How Congress Works – Or Doesn’t
P. Schultz
July 28, 2012
“Then Ingleside’s city manager,
…Jim Gray [said]: ‘You mentioned jobs….Ingleside [Tx] right now is probably the
largest job creation area in this region. But it’s a small community, and about
ninety percent of the people who work here live elsewhere. The infrastructure
costs are borne by the city.”
"The city
manager was referring to the fact that Ingleside had been home of a naval base
that was….to be closed in 2005….The Ingleside port remained active, but the
federal funds promised from the base closure program had not materialized. Gray
continued: ‘We have a chance to put six thousand jobs in this area. We are a
job creation area! And we’ve heard all this talk about what the government isn’t going to do – but I’ve got a $15
million sewer plant and a $15 million road I need and that doesn’t count [some
other things I need]….Do we put it all on the backs of our taxpayers? Or do we
come to you for help, when you were elected not
to spend money?”
"The
freshman [congressman, Blake Farenthold] seemed paralyzed for a moment. ‘You’ve
got a good answer, you tell me,’ he finally said. ‘But government runs up the
cost of everything you do.’” [pp. 218-219]
This is
taken from a book, Do Not Ask What Good
We Do by Robert Draper on the House of Representatives and especially on
the House session from 2010 to 2012, focusing on those representatives who were
newly elected to the House and were, many of them, beholden to the Tea Party
movement. Interesting exchange and note should be taken that the freshman here
does not know what to say to the city manager. The account continues as
follows:
“Jim Gray
lingered for a few minutes after the event broke up and Farenthold departed to
another ‘Coffee with Your Congressman’ event somewhere else in the district.

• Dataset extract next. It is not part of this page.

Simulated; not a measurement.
{"material": "amorphous In₃₄Sn₃₄Zn₃₂ oxide", "nominal_atomic_percent": {"In": 13.55, "O": 60.16, "Sn": 13.55, "Zn": 12.75}, "how_its_cells_were_made": "The learned potential PET-MAD-S 1.6 cooled 6 melts of about 102 atoms (starting temperature 3300 to 3900 K) at 72 to 240 K/ps, with its pressure corrected to DFT's, to 45% of their starting temperature, and then to 300 K in a few ps. VASP, in r²SCAN+rVV10 without spin, then relaxed each glass's atoms and volume at 0 K. Springs kept the hot anions from pairing. So fast a quench leaves more disorder than a real glass has, and the composition may really crystallise or unmix.", "cell": "Number 5 of 6. One cell's values scatter about the glass's.", "atoms_in_the_cell": {"In": 14, "O": 60, "Sn": 13, "Zn": 13}, "structure": {"method": "A learned potential's quench, last relaxed in r²SCAN+rVV10 by our DFT code.", "cubic_cell_side_angstrom": 10.857, "positions_angstrom": {"In": [[4.44, 4.73, 6.83], [2.38, 2.03, 6.12], [6.23, 1.69, 6.65], [2.23, 6.58, 1.28], [10.76, 7.45, 3.4], [2.94, 10.03, 10.11], [9.38, 7.5, 7.07], [1.01, 9.86, 5.9], [1.89, 7.48, 8.62], [10.4, 5.21, 9.83], [0.79, 5.26, 6.48], [8.06, 5.18, 1.57], [5.54, 10.14, 4.01], [9.89, 2.46, 6.68]], "O": [[7.03, 7.28, 1.12], [6.34, 2.25, 8.71], [0.95, 8.29, 1.66], [3.47, 2.18, 1.2], [3.69, 10.61, 3.3], [2.51, 1.23, 9.53], [5.51, 1.39, 4.66], [9.1, 9.07, 1.07], [9.45, 9.13, 3.77], [2.57, 0.09, 6.65], [6.21, 7.88, 3.66], [5.9, 2.19, 2.15], [4.43, 8.93, 5.5], [7.22, 9.82, 5.16], [2.69, 5.4, 7.75], [3.43, 7.41, 3.08], [2.15, 5.52, 4.91], [1.94, 10.72, 1.05], [8.18, 1.57, 5.87], [10.39, 6.65, 5.36], [1.81, 7.97, 6.59], [0.84, 9.29, 9.52], [0.84, 3.47, 10.19], [5.6, 4.62, 2.94], [8.57, 9.57, 9.16], [9.17, 3.26, 1.08], [4.09, 2.59, 7.28], [4.68, 6.3, 5.48], [5.84, 10.68, 7.57], [3.59, 8.53, 0.76], [4.14, 3.76, 10.04], [6.52, 9.9, 2.06], [8.86, 3.82, 9.27], [9.23, 4.46, 6.46], [10.77, 0.79, 5.27], [8.7, 0.99, 3.12], [3.17, 4.79, 1.87], [3.61, 8.69, 8.69], [6.21, 3.78, 5.81], [4.95, 0.22, 10.17], [6.0, 5.27, 8.16], [7.72, 0.96, 10.65], [6.48, 4.5, 0.37], [0.06, 6.38, 8.12], [6.33, 8.56, 9.81], [1.56, 8.82, 4.17], [8.76, 6.52, 3.12], [9.8, 1.28, 8.41], [2.95, 2.85, 4.28], [1.69, 6.14, 10.23], [9.45, 6.29, 0.41], [8.4, 6.78, 8.88], [0.95, 3.23, 6.94], [0.72, 5.7, 2.49], [7.41, 7.0, 6.56], [10.75, 3.72, 4.27], [9.93, 9.5, 6.67], [8.22, 3.83, 3.47], [10.63, 0.93, 0.27], [0.94, 2.57, 2.25]], "Sn": [[3.01, 7.42, 5.1], [4.38, 1.94, 9.23], [6.43, 3.07, 3.92], [8.96, 10.73, 4.96], [2.56, 9.3, 2.4], [1.74, 4.2, 3.36], [7.89, 8.39, 2.68], [9.85, 2.59, 2.85], [6.77, 10.55, 9.34], [4.8, 3.76, 1.19], [1.58, 1.87, 0.44], [8.38, 7.91, 10.48], [9.33, 2.11, 10.19]], "Zn": [[3.78, 1.61, 3.02], [7.27, 0.8, 1.65], [2.4, 4.45, 9.43], [0.03, 9.76, 0.54], [6.89, 4.04, 9.42], [10.29, 10.29, 8.57], [9.27, 5.16, 4.6], [5.5, 8.5, 0.78], [6.16, 7.95, 5.62], [5.11, 6.34, 3.45], [4.09, 9.8, 7.2], [6.48, 7.12, 8.43], [7.47, 5.01, 6.81]]}}, "density": {"method": "The volume that VASP's r²SCAN+rVV10 gave after the learned potential's quench.", "known_error": "It was 4% from the measured density (root mean square) in 45 oxide glasses and dense films.", "g_per_cm3": 6.44}, "thermal_conductivity": {"method": "Calculated by the harmonic theory of Allen and Feldman, in r²SCAN+rVV10 without spin, by our plane-wave PAW DFT code. That relaxed the cell's atoms again at its volume, to 0.003 eV/Å, and found its force constants by perturbation theory, at 500 eV and Γ. They were interpolated to 4×4×4 wavevectors, with the long-ranged forces of the Born charges. A mode's diffusivity sums its couplings to the others by the heat flux, and we gave that sum's delta function a Gaussian's standard deviation of 1 meV, which is four spacings of the lower half of the modes. The modes have Bose–Einstein statistics, and the structure is frozen at every temperature. Anharmonicity, the long free paths of sound waves, any electrons' heat and a film's interfaces are left out.", "known_error": "It usually reads low, and it failed its check on films. For about 55 bulk oxide glasses at room temperature, it gave a median 0.8 of the measured value, and 0.65 to 1.1 for eight in ten. About a quarter of those were measured as diffusivities, which we multiplied by our own heat capacities. For 19 oxide and nitride films the median was 0.8 too, but that range was 0.5 to 1.6, and it predicted the changes between one laboratory's films no better than assuming none. In–Zn and In–Ga–Zn oxides read 0.45 to 0.75, and no oxide of Hf or Zr could be checked. Other temperatures are nearly unchecked, and the cold values can be much lower still, as Si₃N₄'s was at 100 K.", "at_300_k_w_per_m_k": 0.759, "along_x_y_and_z_at_300_k_w_per_m_k": [0.752, 0.761, 0.765], "by_temperature_w_per_m_k": {"100 K": 0.427, "150 K": 0.559, "200 K": 0.651, "250 K": 0.715, "300 K": 0.759, "400 K": 0.813, "500 K": 0.842, "600 K": 0.859}}, "dielectric_response": {"method": "Perturbation theory in r²SCAN+rVV10 by our DFT code, on a shifted 2×2×2 mesh, with the ions' part from the harmonic modes at Γ. One soft mode can dominate that part in a cell.", "known_error": "These weren't themselves checked against measurements. In 356 oxide cells both constants were a median 2% above those of a method in VASP, whose static constant erred by about 25% against measured oxides. That one was 1.6 to 1.8 times too high for five of nine films with much La or Zr, and only 0.4 to 0.6 of the four highest measured constants, those of Nb₂O₅, SrTa₂O₆, LaLuO₃ and a bismuth borate.", "electronic_dielectric_constant": 4.34, "static_dielectric_constant": 14.1, "mean_born_charges_e": {"In": 3.28, "O": -2.09, "Sn": 3.94, "Zn": 2.17}}, "notes_on_the_results": {"remarks": ["1 of the 6 melts showed Bragg peaks at first, and ended amorphous only when cooled again, faster."]}, "run_times": ["r²SCAN+rVV10 relaxation, perturbation theory with a field and Allen–Feldman sums in our DFT code (100 atoms): 664 s on 16 vCPUs (AMD EPYC)."]}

{"material": "amorphous In₂O₃", "defect": "interstitial N", "method": "These results are calculated by density functional theory, in the hybrid HSE06 unless a key names another functional. The film is modelled by 6 periodic cells, with no surface, which were chosen from 8 for a low energy and a wide gap. First the learned potential PET-MAD-S 1.6 quenched them from the melt at about 60 K/ps, with springs to keep hot anions from pairing. r²SCAN then aged each by keeping whichever of over 100 local disturbances lowered it, and r²SCAN+rVV10 relaxed it to zero stress. Plain r²SCAN then relaxed its atoms once more. Each site is a random hollow of a cell. The film only relaxes about the defect, and isn't melted or annealed with it, so an impurity that was there during growth may be bonded otherwise. The search can move the defect by a bond or more, and to another place at each charge. Our plane-wave PAW DFT code relaxed each charge at fixed volume and spin, first in r²SCAN (500 eV) from distorted starts and from the neighbouring charges' structures, and then in HSE06 (450 eV) from the best of those, at the k-point (¼, ¼, ¼), with Γ too for the band edges. Spin–orbit coupling and zero-point motion are left out. Charged cells have Kumagai and Oba's correction, and vertical levels that of Gake et al., both in our own code, with the film's dielectric constants from perturbation theory in r²SCAN, at Γ in one to three of its cells.", "known_error": "In our tests, mostly on vacancies, H and main-group guests in oxides and nitrides, a site's thermodynamic level in HSE06 moved by 0.05 eV in VASP at the same structures (root mean square), by 0.2 in a cell four times as large, and by 0.2 with 60% more starts, which moved a mean of six sites by 0.1. Most hardly moved, and a few by 1 eV or more. Those starts moved HSE06's vertical levels by 0.4 eV, and formation energies in both HSE06 and r²SCAN by 0.2, apart from two sites in Si₃N₄. Where we compared them, HSE06's gaps of such cells lay from about 1.5 eV under measured ones (SiO₂ and AlN) to about 1 over (Nb₂O₅), so whether a level near an edge is in a real film's gap isn't settled.", "check_against_measurements": "In HSE06, eleven vertical levels in amorphous oxides were 0.9 eV from measured absorption, photoemission and detrapping energies (root mean square), which misses our bar of 0.6, though an absorption also has the attraction that these leave out. The error in a change was 1.2 eV, against 2.1 for predicting none. HSE06's thermodynamic levels in two silicate glasses failed against redox potentials in melts: under 80% of pairs were in order, and changes were worse than predicting none. A melt compensates each charge and these cells don't, and the errors follow the defect's charge, by about 1 eV for each unit.", "definitions": "A level is the Fermi level at which two relaxed charges are equal in energy, whatever barrier lies between them. A vertical level keeps the atoms of its first charge, and has no attraction between electron and hole. Each method's edges are its own highest filled and lowest empty levels of the same cell with nothing added. They can be tail states, and they and the film's own traps can lie on the miscoordinated atoms that a fast quench leaves. U is the level at which a charge gains an electron less that at which it loses one. It is given only at sites where every carrier is on or beside the defect, so its mean needn't be the difference of the mean levels. A carrier counts as spread if under about half of it lies in a sphere of 15 atoms' volume. So small a cell can't hold a shallow, hydrogen-like state. A state with no unpaired electron is spin-restricted. Each method has its own state of each charge, which is the lowest that it found, except that one with a spread carrier has to be 0.7 eV lower to count, and one with a carrier trapped elsewhere 0.5 eV. Charges that weren't tried can be lower, as the film itself can trap further carriers. A bond is any contact within 0.45 Å of the covalent radii's sum that no third atom bridges at over 80°. Formation energies have the Fermi level at the method's own valence edge, and exchange atoms with N₂ molecules. They leave out what the glass itself gained, where undoing the defect shows a gain. An atom's spin or share is that in its Voronoi cell.", "charges_tried": ["+1", "0", "−1", "−2", "−3"], "site": "6 of 6", "place_angstrom": [5.22, 2.82, 4.77], "the_host_cells_atoms_by_number_of_bonds_in_r2scan": {"In": {"4": 2, "5": 14, "6": 26}, "O": {"3": 18, "4": 45}}, "structure_before_relaxing_made_from_the_r2scan_host": {"lattice_angstrom": [[11.259, -0.035, -0.654], [-0.027, 11.028, 0.091], [-0.638, 0.089, 11.024]], "positions_angstrom": {"In1": [0.72, 10.88, 9.2], "In2": [7.15, 8.45, 10.65], "In3": [4.49, 6.58, 10.65], "In4": [0.12, 1.04, 3.7], "In5": [6.17, 4.48, 4.5], "In6": [6.63, -0.08, 4.91], "In7": [7.61, 6.42, 7.94], "In8": [10.41, 7.83, 2.29], "In9": [1.18, 4.99, 9.66], "In10": [8.27, 10.17, 2.39], "In11": [10.81, 8.02, 9.07], "In12": [3.63, 9.6, 10.62], "In13": [7.71, 7.74, 4.87], "In14": [8.23, 2.53, 2.06], "In15": [1.79, 7.67, 4.61], "In16": [1.99, 6.27, 1.59], "In17": [2.97, 4.67, 5.1], "In18": [6.49, 0.82, 10.46], "In19": [0.87, 2.53, 6.79], "In20": [9.32, 2.75, 8.66], "In21": [5.06, 8.12, 2.64], "In22": [4.71, 7.29, 5.83], "In23": [-0.7, 5.95, 6.53], "In24": [1.87, 10.05, 2.02], "In25": [1.62, 2.41, 0.79], "In26": [3.01, 10.61, 6.04], "In27": [4.08, 4.63, 8.11], "In28": [4.63, 3.55, 1.15], "In29": [5.5, 9.62, 8.06], "In30": [9.04, 2.07, 5.19], "In31": [2.17, 7.76, 7.84], "In32": [10.31, 10.77, -0.1], "In33": [6.56, 4.09, 10.12], "In34": [7.63, 5.96, 1.83], "In35": [10.71, 9.65, 5.24], "In36": [3.25, 1.99, 3.69], "In37": [8.71, 10.1, 7.73], "In38": [10.16, 5.12, -0.29], "In39": [6.27, 1.98, 7.12], "In40": [0.11, 4.35, 3.65], "In41": [3.28, 1.84, 8.97], "In42": [5.28, 0.47, 1.94], "O43": [10.8, 5.76, 1.65], "O44": [1.98, 3.65, 8.28], "O45": [2.46, 2.71, 5.44], "O46": [6.4, 7.57, 1.16], "O47": [0.03, 9.66, 11.04], "O48": [4.36, 3.42, 9.99], "O49": [8.71, 8.06, 8.79], "O50": [2.01, 0.73, 7.52], "O51": [0.33, 6.61, 8.25], "O52": [1.97, 5.71, 3.6], "O53": [1.72, 1.25, 10.27], "O54": [8.78, 3.69, 0.42], "O55": [10.75, 9.52, 7.48], "O56": [9.86, 0.67, 8.89], "O57": [3.73, 7.26, 1.06], "O58": [8.85, 0.79, 0.81], "O59": [7.88, 0.71, 6.55],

The city manager acknowledged he was a steadfast Republican, and that he and
the town’s eight thousand voters ‘may have swung Blake’s election.’ At the same
time, Gray admitted that the freshman’s predecessor Ortiz…had been quite
helpful to Ingleside in securing millions of dollars in road construction and
economic development funds." [p. 221]
Good book.
One of the best on Congress I have read. Not boring for the most part.